New research into ancient stone tools suggests literary culture may have spread in Japan hundreds of years earlier than previously thought.

Many ancient stone pieces previously believed to be whetstones and various other tools may have actually been used to treat ink, according to findings from a recent archaeological survey.

The full-scale use of written characters was previously said to have started around the fifth century in the nation.

But Yasuo Yanagida, a visiting professor of archaeology at Kokugakuin University, argues in his latest paper that more than 150 stone artifacts dating from the Yayoi Pottery Culture Period (1000 B.C.-A.D. 250) and the Kofun Period (third to seventh century) he examined could, in fact, be writing tools.

The findings were published in the bulletin of the Research Center for Makimukugaku, based in Sakurai, Nara Prefecture.

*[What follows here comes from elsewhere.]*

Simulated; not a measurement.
{"series": "The ions of YCl₃₋ₙ(OMe)ₙ, in the gas", "what_changes": "the number of Cl ligands that OMe replaces, n", "about": "These values are gathered from the members' own records, and the series may have further members that aren't given here. A pair of members is compared in the methods that have both. The methods disagree on it if two put it in opposite orders, each by more than any stated margin, and it's otherwise too close to tell if one is within that margin. Signs are counted likewise. A percentage is null where the mean size is within the margin. Agreement between methods doesn't show that they're right.", "quantities": [{"quantity": "the vertical ionisation energy, in eV", "methods_and_checks": ["Single points in PySCF, in a triple-zeta basis with diffuse functions (quadruple zeta for CCSD(T)), on ωB97X-D3(BJ) structures, with a shared spin–orbit shift and, unless the value is vertical, zero-point energy. A member may never have been made. The check that follows covers only the members that are marked as within it. On 24 measured vertical ionisation energies of transition metals' compounds (d⁰ and d¹⁰ halides and oxides, metallocenes and two carbonyls), ωB97M-V is off by a mean of 0.22 eV (2.3%), which passes the limit of 5% that was set beforehand, as do its trends."], "members": [{"member": "YCl3", "ωB97M-V": 11.57, "PBE0-D3(BJ)": 10.98, "r²SCAN-D4": 10.68, "B2GP-PLYP-D3(BJ)": 11.35, "CCSD(T)": 11.66}, {"member": "YCl2(OMe)", "ωB97M-V": 10.57, "PBE0-D3(BJ)": 10.13, "r²SCAN-D4": 9.78, "B2GP-PLYP-D3(BJ)": 10.68, "CCSD(T)": 10.74}, {"member": "Y(OMe)3", "note": "ωB97M-V lies 0.33 eV outside the other functionals' range for this value, so the main value is unsure. In smaller compounds of transition metals where it did so, CCSD(T) usually lay towards the others.", "ωB97M-V": 9.42, "PBE0-D3(BJ)": 8.72, "r²SCAN-D4": 8.25, "B2GP-PLYP-D3(BJ)": 9.09}], "agreement": {"margin": 0.05, "all methods": {"on_each_member's_sign": {"agree": 3, "disagree": 0}, "on_each_pair's_order": {"agree": 3, "disagree": 0}}, "PBE0-D3(BJ) against ωB97M-V": {"on_each_member's_sign": {"agree": 3, "disagree": 0}, "on_each_pair's_order": {"agree": 3, "disagree": 0}, "mean_difference": -0.577, "mean_absolute_difference_as_percent_of_the_mean_size": 5.5, "mean_absolute_difference_in_changes_between_members_as_percent_of_their_mean_size": 12.1}, "r²SCAN-D4 against ωB97M-V": {"on_each_member's_sign": {"agree": 3, "disagree": 0}, "on_each_pair's_order": {"agree": 3, "disagree": 0}, "mean_difference": -0.95, "mean_absolute_difference_as_percent_of_the_mean_size": 9.0, "mean_absolute_difference_in_changes_between_members_as_percent_of_their_mean_size": 17.7}, "B2GP-PLYP-D3(BJ) against ωB97M-V": {"on_each_member's_sign": {"agree": 3, "disagree": 0}, "on_each_pair's_order": {"agree": 3, "disagree": 0}, "mean_difference": -0.147, "mean_absolute_difference_as_percent_of_the_mean_size": 2.1, "mean_absolute_difference_in_changes_between_members_as_percent_of_their_mean_size": 20.5}, "CCSD(T) against ωB97M-V": {"on_each_member's_sign": {"agree": 2, "disagree": 0}, "on_each_pair's_order": {"agree": 1, "disagree": 0}, "mean_difference": 0.13, "mean_absolute_difference_as_percent_of_the_mean_size": 1.2, "mean_absolute_difference_in_changes_between_members_as_percent_of_their_mean_size": 8.0}}}, {"quantity": "the adiabatic ionisation energy, in eV", "methods_and_checks": ["Single points in PySCF, in a triple-zeta basis with diffuse functions (quadruple zeta for CCSD(T)), on ωB97X-D3(BJ) structures, with a shared spin–orbit shift and, unless the value is vertical, zero-point energy. A member may never have been made. The check that follows covers only the members that are marked as within it. On 23 measured adiabatic ionisation energies of transition metals' compounds (small oxides, carbonyls, Cp compounds and three monofluorides), ωB97M-V is off by a mean of 0.22 eV (2.9%), which passes the limit of 5% that was set beforehand, as do its trends."], "members": [{"member": "YCl3", "ωB97M-V": 10.6, "PBE0-D3(BJ)": 10.4, "r²SCAN-D4": 10.32, "B2GP-PLYP-D3(BJ)": 10.6, "CCSD(T)": 10.72}, {"member": "YCl2(OMe)", "ωB97M-V": 9.76, "PBE0-D3(BJ)": 9.58, "r²SCAN-D4": 9.46, "B2GP-PLYP-D3(BJ)": 9.87, "CCSD(T)": 9.94}, {"member": "Y(OMe)3", "ωB97M-V": 8.71, "PBE0-D3(BJ)": 8.52, "r²SCAN-D4": 8.32, "B2GP-PLYP-D3(BJ)": 8.77}], "agreement": {"margin": 0.05, "all methods": {"on_each_member's_sign": {"agree": 3, "disagree": 0}, "on_each_pair's_order": {"agree": 3, "disagree": 0}}, "PBE0-D3(BJ) against ωB97M-V": {"on_each_member's_sign": {"agree": 3, "disagree": 0}, "on_each_pair's_order": {"agree": 3, "disagree": 0}, "mean_difference": -0.19, "mean_absolute_difference_as_percent_of_the_mean_size": 2.0, "mean_absolute_difference_in_changes_between_members_as_percent_of_their_mean_size": 1.1}, "r²SCAN-D4 against ωB97M-V": {"on_each_member's_sign": {"agree": 3, "disagree": 0}, "on_each_pair's_order": {"agree": 3, "disagree": 0}, "mean_difference": -0.323, "mean_absolute_difference_as_percent_of_the_mean_size": 3.3, "mean_absolute_difference_in_changes_between_members_as_percent_of_their_mean_size": 5.8}, "B2GP-PLYP-D3(BJ) against ωB97M-V": {"on_each_member's_sign": {"agree": 3, "disagree": 0}, "on_each_pair's_order": {"agree": 3, "disagree": 0}, "mean_difference": 0.0567, "mean_absolute_difference_as_percent_of_the_mean_size": 0.6, "mean_absolute_difference_in_changes_between_members_as_percent_of_their_mean_size": 5.8}, "CCSD(T) against ωB97M-V": {"on_each_member's_sign": {"agree": 2, "disagree": 0}, "on_each_pair's_order": {"agree": 1, "disagree": 0}, "mean_difference": 0.15, "mean_absolute_difference_as_percent_of_the_mean_size": 1.5, "mean_absolute_difference_in_changes_between_members_as_percent_of_their_mean_size": 7.1}}}, {"quantity": "the adiabatic electron affinity, in eV", "methods_and_checks": ["Single points in PySCF, in a triple-zeta basis with diffuse functions (quadruple zeta for CCSD(T)), on ωB97X-D3(BJ) structures, with a shared spin–orbit shift and, unless the value is vertical, zero-point energy. A member may never have been made. On 35 measured adiabatic electron affinities of transition metals' compounds (mostly oxides and carbonyls, with only two halides), ωB97M-V is off by a mean of 0.21 eV (9.9%), which passes the limit of 12% that was set beforehand, as do its trends. That is provisional, since 1 more, among the largest, hadn't ended."], "members": [{"member": "YCl3", "ωB97M-V": 1.45, "PBE0-D3(BJ)": 1.54, "r²SCAN-D4": 1.59, "B2GP-PLYP-D3(BJ)": 1.52, "CCSD(T)": 1.55}, {"member": "YCl2(OMe)", "ωB97M-V": 0.99, "PBE0-D3(BJ)": 1.12, "r²SCAN-D4": 1.15, "B2GP-PLYP-D3(BJ)": 1.08, "CCSD(T)": 1.12}, {"member": "Y(OMe)3", "ωB97M-V": 0.32, "PBE0-D3(BJ)": 0.51, "r²SCAN-D4": 0.54, "B2GP-PLYP-D3(BJ)": 0.42}], "agreement": {"margin": 0.05, "all methods": {"on_each_member's_sign": {"agree": 3, "disagree": 0}, "on_each_pair's_order": {"agree": 3, "disagree": 0}}, "PBE0-D3(BJ) against ωB97M-V": {"on_each_member's_sign": {"agree": 3, "disagree": 0}, "on_each_pair's_order": {"agree": 3, "disagree": 0}, "mean_difference": 0.137, "mean_absolute_difference_as_percent_of_the_mean_size": 14.9, "mean_absolute_difference_in_changes_between_members_as_percent_of_their_mean_size": 8.8}, "r²SCAN-D4 against ωB97M-V": {"on_each_member's_sign": {"agree": 3, "disagree": 0}, "on_each_pair's_order": {"agree": 3, "disagree": 0}, "mean_difference": 0.173, "mean_absolute_difference_as_percent_of_the_mean_size": 18.8, "mean_absolute_difference_in_changes_between_members_as_percent_of_their_mean_size": 7.1}, "B2GP-PLYP-D3(BJ) against ωB97M-V": {"on_each_member's_sign": {"agree": 3, "disagree": 0}, "on_each_pair's_order": {"agree": 3, "disagree": 0}, "mean_difference": 0.0867, "mean_absolute_difference_as_percent_of_the_mean_size": 9.4, "mean_absolute_difference_in_changes_between_members_as_percent_of_their_mean_size": 2.7}, "CCSD(T) against ωB97M-V": {"on_each_member's_sign": {"agree": 2, "disagree": 0}, "on_each_pair's_order": {"agree": 1, "disagree": 0}, "mean_difference": 0.115, "mean_absolute_difference_as_percent_of_the_mean_size": 9.4, "mean_absolute_difference_in_changes_between_members_as_percent_of_their_mean_size": 6.5}}}, {"quantity": "the peak of the total cross section for ionisation by electrons, in Å²", "methods_and_checks": ["The binary-encounter-Bethe (BEB) model, on Hartree–Fock orbitals from PySCF, with core potentials beyond Ne. On 1 measured peak cross section of a transition metal's compound, BEB is off by 0.30 Å² (2.0%), but that is too few to judge."], "members": [{"member": "YCl3", "BEB": 13.1}, {"member": "YCl2(OMe)", "BEB": 14.5}, {"member": "Y(OMe)3", "BEB": 17.7}]}, {"quantity": "the mean static electronic polarisability, in Å³", "methods_and_checks": ["ωB97M-V without its VV10 term, in PySCF, with all electrons in x2c-TZVPPall and diffuse functions. The polarisability is the electronic part alone, from the dipole in small static fields. The check that follows covers only the members that are marked as within it. On 16 measured polarisabilities (of hydrides, halides, three metallocenes and OsO4), ωB97M-V is off by a mean of 0.31 Å³ (3.6%), which passes the limit of 6% that was set beforehand, as do its trends."], "members": [{"member": "YCl3", "ωB97M-V": 11.7}, {"member": "YCl2(OMe)", "ωB97M-V": 12.3}, {"member": "Y(OMe)3", "ωB97M-V": 13.6}]}]}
["P", 0.625, 0.625, 0.1022], ["P", 0.875, 0.875, 0.1022], ["Ga", 0.0007, 0.9983, 0.0671], ["Ga", 0.2493, 0.2469, 0.0671], ["Ga", 0.0006, 0.4982, 0.0671], ["Ga", 0.2508, 0.7457, 0.0676], ["Ga", 0.4995, 0.0004, 0.0681], ["Ga", 0.7501, 0.2529, 0.0671], ["Ga", 0.5025, 0.498, 0.0679], ["Ga", 0.7472, 0.7552, 0.0684], ["P", 0.1317, 0.3759, 0.0305], ["P", 0.37, 0.1154, 0.0332], ["P", 0.1335, 0.8762, 0.0319], ["P", 0.3716, 0.6138, 0.034], ["P", 0.6312, 0.3827, 0.0319], ["P", 0.8664, 0.1176, 0.0321], ["P", 0.6268, 0.8827, 0.0336], ["P", 0.8631, 0.6228, 0.0344], ["Ga", 0.9945, 0.2469, 0.0028], ["Ga", 0.2822, 0.971, 0.9935], ["Ga", 0.0036, 0.7387, 0.0059], ["Ga", 0.2916, 0.4662, 0.9939], ["Ga", 0.5016, 0.2449, 0.0037], ["Ga", 0.719, 0.0218, 0.9935], ["Ga", 0.4962, 0.7501, 0.0045], ["Ga", 0.7177, 0.5422, 0.9942], ["O", 0.9976, 0.9999, 0.3876], ["O", 0.2041, 0.0805, 0.5195], ["O", 0.2351, 0.8149, 0.8015], ["O", 0.376, 0.3789, 0.3604], ["O", 0.2776, 0.6458, 0.8774], ["O", 0.6105, 0.5049, 0.5805], ["Ba", 0.9747, 0.2516, 0.4059], ["Ba", 0.2012, 0.7749, 0.9311], ["O", 0.395, 0.8502, 0.9782], ["Ba", 0.7501, 0.9791, 0.4133], ["O", 0.5404, 0.1964, 0.5282], ["O", 0.0122, 0.7021, 0.9635], ["Ba", 0.6091, 0.1886, 0.851], ["O", 0.2767, 0.4504, 0.5314], ["O", 0.9204, 0.5355, 0.8791], ["O", 0.5997, 0.137, 0.9785], ["O", 0.3924, 0.4338, 0.7273], ["Ba", 0.3116, 0.2106, 0.743], ["Ba", 0.0038, 0.213, 0.6512], ["Ba", 0.4256, 0.7608, 0.8417], ["Ba", 0.3629, 0.6192, 0.4966], ["O", 0.415, 0.911, 0.3625], ["O", 0.5965, 0.5895, 0.3616], ["Ba", 0.3572, 0.1199, 0.6521], ["Ba", 0.1977, 0.6066, 0.5827], ["Ba", 0.0587, 0.1885, 0.5626], ["O", 0.9232, 0.9029, 0.4596], ["Ba", 0.4436, 0.3504, 0.5704], ["O", 0.7669, 0.7527, 0.387], ["O", 0.1316, 0.1279, 0.7778], ["Ba", 0.944, 0.1218, 0.4852], ["O", 0.2457, 0.5351, 0.9551], ["O", 0.8206, 0.1894, 0.8868], ["Ba", 0.8224, 0.7279, 0.923], ["O", 0.1029, 0.3199, 0.4538], ["Ba", 0.5445, 0.7403, 0.5847], ["O", 0.4225, 0.2423, 0.8055], ["O", 0.6007, 0.8587, 0.4525], ["O", 0.9705, 0.2564, 0.9595], ["Ba", 0.3077, 0.418, 0.8431], ["Ba", 0.6961, 0.3553, 0.4959], ["Ba", 0.2911, 0.2625, 0.4874], ["O", 0.2502, 0.7453, 0.3879], ["Ba", 0.0163, 0.7686, 0.4113], ["O", 0.441, 0.048, 0.8821], ["Ba", 0.7204, 0.2855, 0.9358], ["O", 0.6145, 0.8937, 0.5385], ["Ba", 0.6853, 0.5266, 0.8557], ["O", 0.3061, 0.0055, 0.708], ["O", 0.1695, 0.6617, 0.4641], ["O", 0.3062, 0.7752, 0.5468], ["O", 0.1117, 0.2979, 0.7047], ["O", 0.4933, 0.9596, 0.6201], ["Ba", 0.2669, 0.5982, 0.7626], ["Ba", 0.7087, 0.0795, 0.5658], ["O", 0.8263, 0.0515, 0.6264], ["Ba", 0.9659, 0.6187, 0.6648], ["Ba", 0.2612, 0.0827, 0.8329], ["O", 0.7746, 0.9598, 0.9543], ["Ba", 0.2578, 0.4577, 0.6773], ["O", 0.7676, 0.2214, 0.4433], ["Ba", 0.975, 0.0524, 0.9197], ["O", 0.749, 0.3542, 0.8146], ["O", 0.396, 0.6371, 0.6323], ["O", 0.9859, 0.4276, 0.6261], ["O", 0.6288, 0.1267, 0.3605], ["Ba", 0.0251, 0.4728, 0.936], ["Ba", 0.2637, 0.0146, 0.405], ["Ba", 0.5329, 0.2857, 0.4109], ["O", 0.0166, 0.8352, 0.8945], ["Ba", 0.6785, 0.9253, 0.6558], ["O", 0.924, 0.0084, 0.5412], ["O", 0.8324, 0.3526, 0.3606], ["O", 0.0002, 0.5141, 0.3872], ["Ba", 0.5637, 0.5019, 0.6449], ["O", 0.9912, 0.6722, 0.5475], ["O", 0.0961, 0.7355, 0.6288], ["Ba", 0.9459, 0.8663, 0.5969], ["O", 0.1341, 0.4588, 0.7988], ["O", 0.4551, 0.5005, 0.4393], ["Ba", 0.4663, 0.5528, 0.9258], ["O", 0.4187, 0.3329, 0.6353], ["O", 0.1628, 0.1634, 0.3619], ["Ba", 0.7664, 0.7816, 0.4959], ["O", 0.4016, 0.1398, 0.439], ["Ba", 0.276, 0.8031, 0.6639], ["Ba", 0.0737, 0.6932, 0.8471], ["Ba", 0.0952, 0.8442, 0.5112], ["O", 0.4037, 0.3483, 0.9777], ["O", 0.5505, 0.3717, 0.8908], ["Ba", 0.7711, 0.5262, 0.4119], ["O", 0.7887, 0.4997, 0.9553], ["Ba", 0.4971, 0.7209, 0.4109], ["O", 0.4825, 0.5602, 0.8133], ["O", 0.1633, 0.6703, 0.7064], ["Ba", 0.5615, 0.4001, 0.7754], ["O", 0.591, 0.7259, 0.8936], ["O", 0.8044, 0.557, 0.4721], ["Ba", 0.019, 0.5003, 0.495], ["O", 0.7701, 0.7348, 0.6307], ["O", 0.5988, 0.6524, 0.9787], ["O", 0.1712, 0.092, 0.6128], ["O", 0.2166, 0.02, 0.9544], ["Ba", 0.0142, 0.3148, 0.7627], ["Ba", 0.1551, 0.9166, 0.7497], ["Ba", 0.4899, 0.0022, 0.4919], ["O", 0.1758, 0.239, 0.8755], ["Ba", 0.9554, 0.3244, 0.8506], ["O", 0.8851, 0.3212, 0.5299], ["Ba", 0.5462, 0.9236, 0.9264], ["Ba", 0.3354, 0.9859, 0.5699], ["Ba", 0.3239, 0.1987, 0.922], ["Ba", 0.8493, 0.5097, 0.5785], ["Ba", 0.229, 0.5062, 0.4128]]}, "definitions": "The barrier for holes is the channel's valence edge less the insulator's, and that for electrons is the insulator's conduction edge less the channel's. By our own rule, the glass's valence edge passes over one filled level for every 20 anions, which in oxides usually puts it 0.2 to 0.7 eV under the highest, and with nitrogen can put it further. Its conduction edge passes over up to as many empty levels that are spread over fewer than ten atoms.", "run_times": ["r²SCAN and HSE06 on the channel's crystal in our DFT code (8 atoms): 15 s on 16 vCPUs (AMD EPYC).", "melt, quench and vibrations of the glass with PET-MAD, 6 runs (88 atoms): 935 to 1,506 s each on 4 vCPUs (AMD EPYC).", "r²SCAN relaxation of the glass in our DFT code, 6 runs (88 atoms): 201 to 2,735 s each on 16 vCPUs (AMD EPYC, Intel Xeon).", "levels of the glass in our DFT code, once with HSE06 and twice with dielectric-dependent PBE0, 6 runs (88 atoms): 299 to 526 s each on 16 vCPUs (AMD EPYC, Intel Xeon).", "melt and quench of the insulator on the channel with PET-MAD, 10 runs (202 atoms): 414 to 1,475 s each on 16 vCPUs (AMD EPYC, Intel Xeon).", "r²SCAN relaxation of the stack in our DFT code, 10 runs (202 atoms): 231 to 744 s each on 16 vCPUs (AMD EPYC, Intel Xeon)."]}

In 2016, an ink slab from the latter half of the Yayoi Period (first to second century) was unearthed at the Mikumo-Iwara archaeological site in Itoshima, Fukuoka Prefecture.

That site is said to have been the capital of Itokoku, a community written about in the ancient Chinese historical document "Gishiwajinden," which recorded encounters with Japan.

Yanagida was inspired by that discovery.

He began measuring and researching stone objects, mainly from the Yayoi Period, found in the Chugoku and Kinki regions as well as other parts of western Japan.

He went to the Makimuku ruins in Sakurai, which were created sometime from the early third century to the early fourth century and were likely home to the Yamatai state.

Yanagida concludes that most of the artifacts originally believed to be whetstones are, in fact, former ink slabs. He notes that inkstones typically have hollows made by rubbing ink and blackish remains likely deriving from ink.

The ink slabs were unearthed at former locations of major communities, dating back to between the middle of the mid-Yayoi Period (c. 100 B.C.) and the mid-Kofun Period (fifth century), when Japan was called Wakoku.

Because many pieces of earthenware from Lelang, a commandery set up by China’s Earlier Han Dynasty on the Korean Peninsula in 108 B.C., have also been discovered at Mikumo-Iwara, where an inkstone was found, Yanagida argues that Japan’s practice of writing was likely introduced around that time.

Tadashi Nishitani, a professor emeritus of East Asian archaeology at Kyushu University, said Yanagida’s findings are significant.

“The literary culture can be deemed as part of Chinese native culture introduced to Japan when it made contact with Lelang,” Nishitani said.

“Although additional research needs to be carried out to carefully determine whether all the stone tools surveyed are really ink slabs, the study has significance because it indicates use of characters widespread in western Japan from inkstones.”